Currently, I'm trying to learn arrows and Yampa (mainly to see how well it compares to my own dataflow/reactive stuff that was written in C#, C++ and assembler)
Arrows won't work with HaRe at the moment, therefore Yampa won't either; which is a shame.
First of all, let's see if I get the concept of a "syntax directed editor" right. The idea is, that I (or my company), has a specific indentation rule, naming convention rule, etc... When I get code from someone else (in a syntax tree form ala XML), it will immediately show the text using my conventions.
Yep, this was what I was thinking to some extent. Furthermore, when I need to perform refactoring, a rename is
just *one* change to the entire system, no matter how many other files use the name; no more merging for stupid renames.
I'm a little confused as to what you mean here. A renaming renames all (and only those) uses of an identifier within a particular definition, and not every use of a particular name. The binding structure of the program must not be affected; and there must be no introduction of ambiguity in the namespace. You can do this with HaRe, but HaRe currently refactors Programatica data types. If you can somehow convert your AST into what HaRe expects then the refactoring will work, but you will need to tweak our pretty printer (and turn off layout preservation). When diffing, whitespace,
indentation, etc does not matter; the structure of the files is compared instead.

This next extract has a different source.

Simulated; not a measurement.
{"formula": "CaCuF4", "space_group": "Cmc2_1", "property": "magnetic ordering temperature, exchange couplings and magnons", "method": {"name": "r²SCAN+U (U = 3 eV on Cu) fit to collinear orders' energies, with a classical Monte Carlo", "program": "The DFT code and UppASD 6.0.2", "known_error": "Our tests had too few crystals with such spins to give its error."}, "notes": ["The couplings are from the energies of collinear orders, with the relaxed crystal held. 14 runs were made, in cells of up to 24 atoms. The k-meshes have 30 to 60 points.", "The Curie–Weiss temperature is much rougher than an ordering temperature, and can have the wrong sign where couplings compete.", "With the same couplings, quantum spins S would have mean-field and Curie–Weiss temperatures (S + 1)/S times as large as these classical ones.", "With a U the couplings and magnons may still be too strong. Classical spins order too low, which can hide that in the temperature.", "The remaining notes are on the crystal's structure and ground state.", "In our tests on five chlorides and bromides, the gap in r²SCAN with a U was up to 1.5 eV too narrow. We have tested no fluoride, whose gap may be several eV too narrow.", "r²SCAN+U can choose the wrong magnetic order, or give one to a crystal that really has none."], "caution": "Some of these results are doubtful; see the notes after them.", "structure": {"cell": {"a": 3.797, "b": 15.123, "c": 5.372}, "sites": [["Ca", "4a", 0, 0.1702, 0], ["Cu", "4a", 0, 0.4147, 0.0553], ["F", "4a", 0, 0.102, 0.5885], ["F", "4a", 0, 0.2824, 0.285], ["F", "4a", 0, 0.3468, 0.7593], ["F", "4a", 0, 0.4574, 0.3871]], "relaxed_in": "r²SCAN+U (U = 3 eV on Cu)", "starting_structure": "a calculated one from the Open Quantum Materials Database"}, "values": {"neel_temperature_K": null}, "ground_state": {"method": "r²SCAN+U", "program": "dft", "energy_above_hull_meV_per_atom": 90, "magnetic_order": "antiferromagnetic"}, "notes_on_the_results": {"notes": ["Without a U, this fit gave KCuF₃ five times its measured temperature, so with spins on Cu none of the figures below is given as a value.", "They are fitted to E = −Σ J e·e over pairs of unit vectors, so a positive J favours parallel spins. There are 6 couplings, out to 6.6 Å, which take in those of longer bonds. Of the couplings, 2 are too small to tell from none, and taken as none. The fit misses the energies by 0.01 meV per spin, where those energies span 22 meV per spin. The spins are Cu 1.0 μB, by the orders' net moments.", "The chief couplings in meV, each with the first atom's number of such neighbours and how their spins lie: Cu–Cu +0.7 (2 at 3.72 Å, parallel), −10.4 (2 at 3.80 Å, opposed), −0.02 (4 at 5.32 Å, opposed), +0.02 (2 at 5.37 Å, parallel).", "All of one atom's couplings add up to: Cu +22.3 meV. In such a sum each counts as positive where it favours this order. In the model, parallel spins lie 21 meV per spin above this order, with the structure held.", "In the model this order is stable against every small turn, so no spiral, canting or other order lies lower.", "In a classical Monte Carlo (UppASD) it orders at 20 K, against 86 K in mean field. In one direction its order has next to no stiffness, since its layers or chains are hardly coupled or since couplings cancel, and a lone layer or chain of such spins never quite orders. So the Monte Carlo's figure is only an estimate: the temperature at which the order spreads across the finite sample that was simulated, or across one of its layers. Whether and where the real crystal orders would depend on its anisotropy and on quantum fluctuations, which are left out. The Curie–Weiss temperature is −75 K for these classical spins.", "Magnons, by UppASD's linear spin-wave theory without anisotropy: their band is 47 meV wide, and long waves travel at 24 km/s in the fastest direction. The long waves' speed in the slowest direction couldn't be settled.", "The remaining notes are on the crystal's structure and ground state.", "The crystal lies 90 meV per atom above another structure of this formula, a measured one (COD 1534090) in space group I4/mcm."]}, "run_times": {"this_property": ["r²SCAN+U single point, 10 runs (spin-polarised): from 19 s (12 atoms, 60 k-points) to 87 s (24 atoms, 48 k-points) on 4 vCPUs (Intel Xeon), summing to 8.5 min.", "r²SCAN+U single point, 4 runs (24 atoms, spin-polarised): from 7 s (48 k-points) to 22 s (30 k-points) on 16 vCPUs, summing to 52 s.", "UppASD, classical Heisenberg Monte Carlo temperature scan with the model's ground state and spin waves (4 spins and 20 couplings per cell, supercells of some thousands of spins): 31 s on 16 vCPUs (AMD EPYC).", "Together these used 56 vCPU-minutes."]}}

There is also (preliminary at the moment) duplicate code detection built into HaRe. This is based on the principle of looking at the shape of functions and expressions, concentrating on where variables are bound and whether one term is an intance of another. Duplicate expressions can be converted into a more general abstraction, transforming the duplicate expressions into function calls (parameterised by their differences). Cheers, Chris.